From the palace's point of view, these are rather handy handles for the members of the family who occupy prestigious but somewhat peripheral roles to the main business of monarchy.
The Queen's first cousins are, respectively, the Dukes of Gloucester and Kent, and when her disgraced uncle abandoned the throne in 1936, he became the Duke of Windsor (and the more peripheral he could be made to seem the better, so far as the palace was concerned).
The point is that these ducal titles are frequently bestowed upon marriage, precisely because they give the new entrant to the family a grand-sounding title without making them princesses or princes in their own right.
For example, when Prince Andrew married Sarah Ferguson in 1986, the Queen made him Duke of York, thus she became the Duchess of York - a title she continues to hold despite her divorce and subsequent difficulties.
Similarly, when Prince Edward married Sophie Rhys-Jones, he became the Earl of Wessex and his new wife the Countess of Wessex (Edward will become Duke of Edinburgh when his father dies, and his wife the Duchess of Edinburgh, but that is another matter).
All of which brings us neatly to the one person in this puzzling issue of protocol whom you may think disproves all of the above, the Queen's husband, Prince Philip.
Aha!, it may be said, he married into the royal family - and yet he is a prince.
'Youthful glamour'
But, in point of fact, at the time Philip married the then Princess Elizabeth in 1947, the then British King, George VI, only created him "Duke of Edinburgh".
In other words, when he married the future Queen, he was not Prince Philip.
Philip had indeed been born a Prince of Greece (though he is of Danish, German, Russian and British ancestry) but he renounced his Greek titles in order to take British citizenship and marry Princess Elizabeth. At the time of his marriage he was plain Philip Mountbatten.
He only became Prince Philip in February 1957 when the Queen "accorded him the style and title of a Prince of the United Kingdom".
That precedent is interesting. It suggests the Queen could, if she chose to, make Catherine Middleton a "Princess of the United Kingdom", in which case she would genuinely become "Princess Catherine".
The alternative is for the palace to dust off a long-defunct royal dukedom (Albany, Connaught, Clarence, and Cambridge are among the vacant ones), and William and Catherine would become the Duke and Duchess of somewhere.
Will William want that? There are suggestions that he would prefer to continue to be known just as Prince William (of Wales), without any further ducal decoration.

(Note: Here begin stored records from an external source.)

{"formula": "Li₅NCl₂", "sg": "R3̄m", "xc": "r2SCAN", "remark": "without LO-TO splitting", "maximum zone-center phonon frequency (no LO-TO splitting) [cm^-1]": 666}
{"formula": "Ge₃Te₄", "sg": "R3̄m", "xc": "HSE06+D3", "density [g/cm^3]": 6.80, "energy above the lowest-energy combination of other phases [meV/atom]": 18}
{"formula": "chalcopyrite GaCuS₂", "xc": "B3LYP", "low-frequency dielectric constant": 9.3, "experiment": "static permittivity 7.6"}
{"formula": "Ta₆CoC₃S₆", "sg": "C2/m", "xc": "r2SCAN", "cell volume per atom [Å³/atom]": 15.0}
{"formula": "KDyCu6O8", "sg": "Pm-3", "xc": "r²SCAN+U", "density [g/cm^3]": 6.66, "energy above the lowest-energy combination of other phases [meV/atom]": 61}
{"formula": "(201) InMnLaO₅ surface", "sg": "Pbam", "xc": "r²SCAN+U", "surface formation energy [J m-2]": 1.13}
{"formula": "AuAg₃S₂", "sg": "R3̄m", "xc": "r2SCAN", "density [g/cm^3]": 6.35, "energy above the lowest-energy combination of other phases [meV/atom]": 42, "E_coh [eV atom⁻¹]": 3.08, "experiment": "AuAg3S2 (uytenbogaardtite, R-3c): density 8.45 g/cm³ (calculated from cell, X-ray)"}
{"formula": "SnZn₂SiP₄", "sg": "I4̄", "xc": "r2SCAN", "rigidity modulus [GPa]": 50, "elastic modulus (E) [GPa]": 125}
DFT results

Co3Pd [Imm2]
functional: GGA-PBEsol
magnetization M: 1.37 μB per atom

ordered TiTa0.5Nb0.5CuRu [Pmm2, No. 25], periodic 2/2 multilayer
functional: MACE-MPA-0 (machine-learned potential)
modulus of rigidity (Hill average): 43.77 GPa
Young's modulus E in the Hill approximation: 121.1 GPa
isotropic Poisson ratio (VRH): 0.384
longitudinal wave velocity of the polycrystalline aggregate: 4.904 km s⁻¹
aggregate shear-wave velocity V_S: 2.131 km s⁻¹
Debye temperature Θ_D from the average sound velocity: 290.2 K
First-principles data

## SrV₂O₅ (Pmmn, no. 59)
HISS results
electron band mass: 1.32 m_e

## CoNiAg₆ (Cmmm, no. 65)
PBEsol results
E_form: 0.25 eV per atom

## Cu3Co4Ni5 (Pmm2)
SevenNet-0 (machine-learned potential) results
V/N: 11.2 A^3/atom

## FeB-type zirconium monosilicide
PBEsol results
mass density: 5.731 g/cm^3
average nearest-neighbor distance: 2.588 Å
a-axis length: 6.942 Å
b-axis lattice constant: 3.775 Å
unit-cell parameter c: 5.276 Å
Zr-site bond length averaged over the 7 nearest neighbours: 2.768 Å
experiment: density = 5.56 g/cm³ (B27 orthorhombic), a = 6.968, b = 3.778, c = 5.291 Å (diffraction, on the paper's own axes)

## Sn5S2Se2Te (R3m)
HSE06 results
calculated band gap: 0.35 eV

## Cr₃Te₂Se₂ (C2/m, no. 12)
HSE06 results
remark: doubtful
calculated band gap: 0.45 eV

## Pd₂AuTl (P4₂/mmc, no. 131), at p = 2 GPa
r2SCAN results
a-axis length: 6.716 Å
unit-cell parameter c: 6.102 Å
mass density: 14.82 g/cm^3
average nearest-neighbor distance: 2.817 Å
distance from gold to the closest atom in its first coordination shell: 2.811 Å
longest Au–neighbour distance in the first coordination sphere: 3.358 Å

## Ga₂Al₄As₅P (P3m1, no. 156)
WC results
E_form: -0.42 eV per atom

KLaYMnO₅ (Imm2) / r2SCAN meta-GGA (remark: doubtful: the cell and its end members may not have kept one structure) / mixing energy relative to KY₂MnO₅ and KLa₂MnO₅ in the Immm structure: 13.07 meV per atom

Calculated properties

formula; system; theory; remark; F binding energy, positive when bound, referenced to 2 separate F_i 6.1 Å into a-InGaZn4O7, EF at the VBM of a-InGaZn4O7 [eV]; binding energy relative to 2 separated F interstitials 6.1 Å deep in amorphous InGaZn4O7 (positive for binding), with the Fermi level at the a-InGaZn4O7 midgap [eV]
defect complex V_O + 2 F near the heterointerface of an amorphous HfO2 film on amorphous InGaZn4O7; depth in a-InGaZn4O7 = 0.9 Å, relative to interface 2; hybrid DFT (HSE06); "one site in one model; a nearby site is lower; a lower state of another sort isn't counted; a lower structure may be missing; not checked against measurements"; 4.18; 4.18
Simulation summary

compound & symmetry & case & functional & result \\
\hline
BaLaAlHfO6 & F-43m & (110) surface & r2SCAN & E_surf 1.43 J/m^2 \\
Al7Ru9 & Pm-3m & - & r2SCAN & maximum on-site magnetic moment 1.40 μ_B; saturation magnetization 0.00 T; abs(P(E_F)) 0.00 %; magnetic energy difference ΔE = E_other − E_FM (lowest-energy other order) -57 meV per magnetic atom \\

Simulation summary

Crystal & Symmetry & Theory & Formation energy from the elements [eV/atom] \\
\hline
Sr2As7I & P21/m, #11 & r²SCAN & -0.71 \\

It might be thought to be a forward-looking gesture if they did dispense with titles that many might regard as faintly Ruritanian and irrelevant and, instead, make Catherine Middleton officially a princess in her own right as Princess Catherine.
Quite apart from anything else, princes and princesses sound youthful and glamorous. Dukes and duchesses sound as though they belong in the past.
So, will the palace break with established protocol on this occasion? To do so would seem to be in tune with the times. But that may not be a sufficiently compelling reason, in the palace's eyes, to overturn centuries of tradition.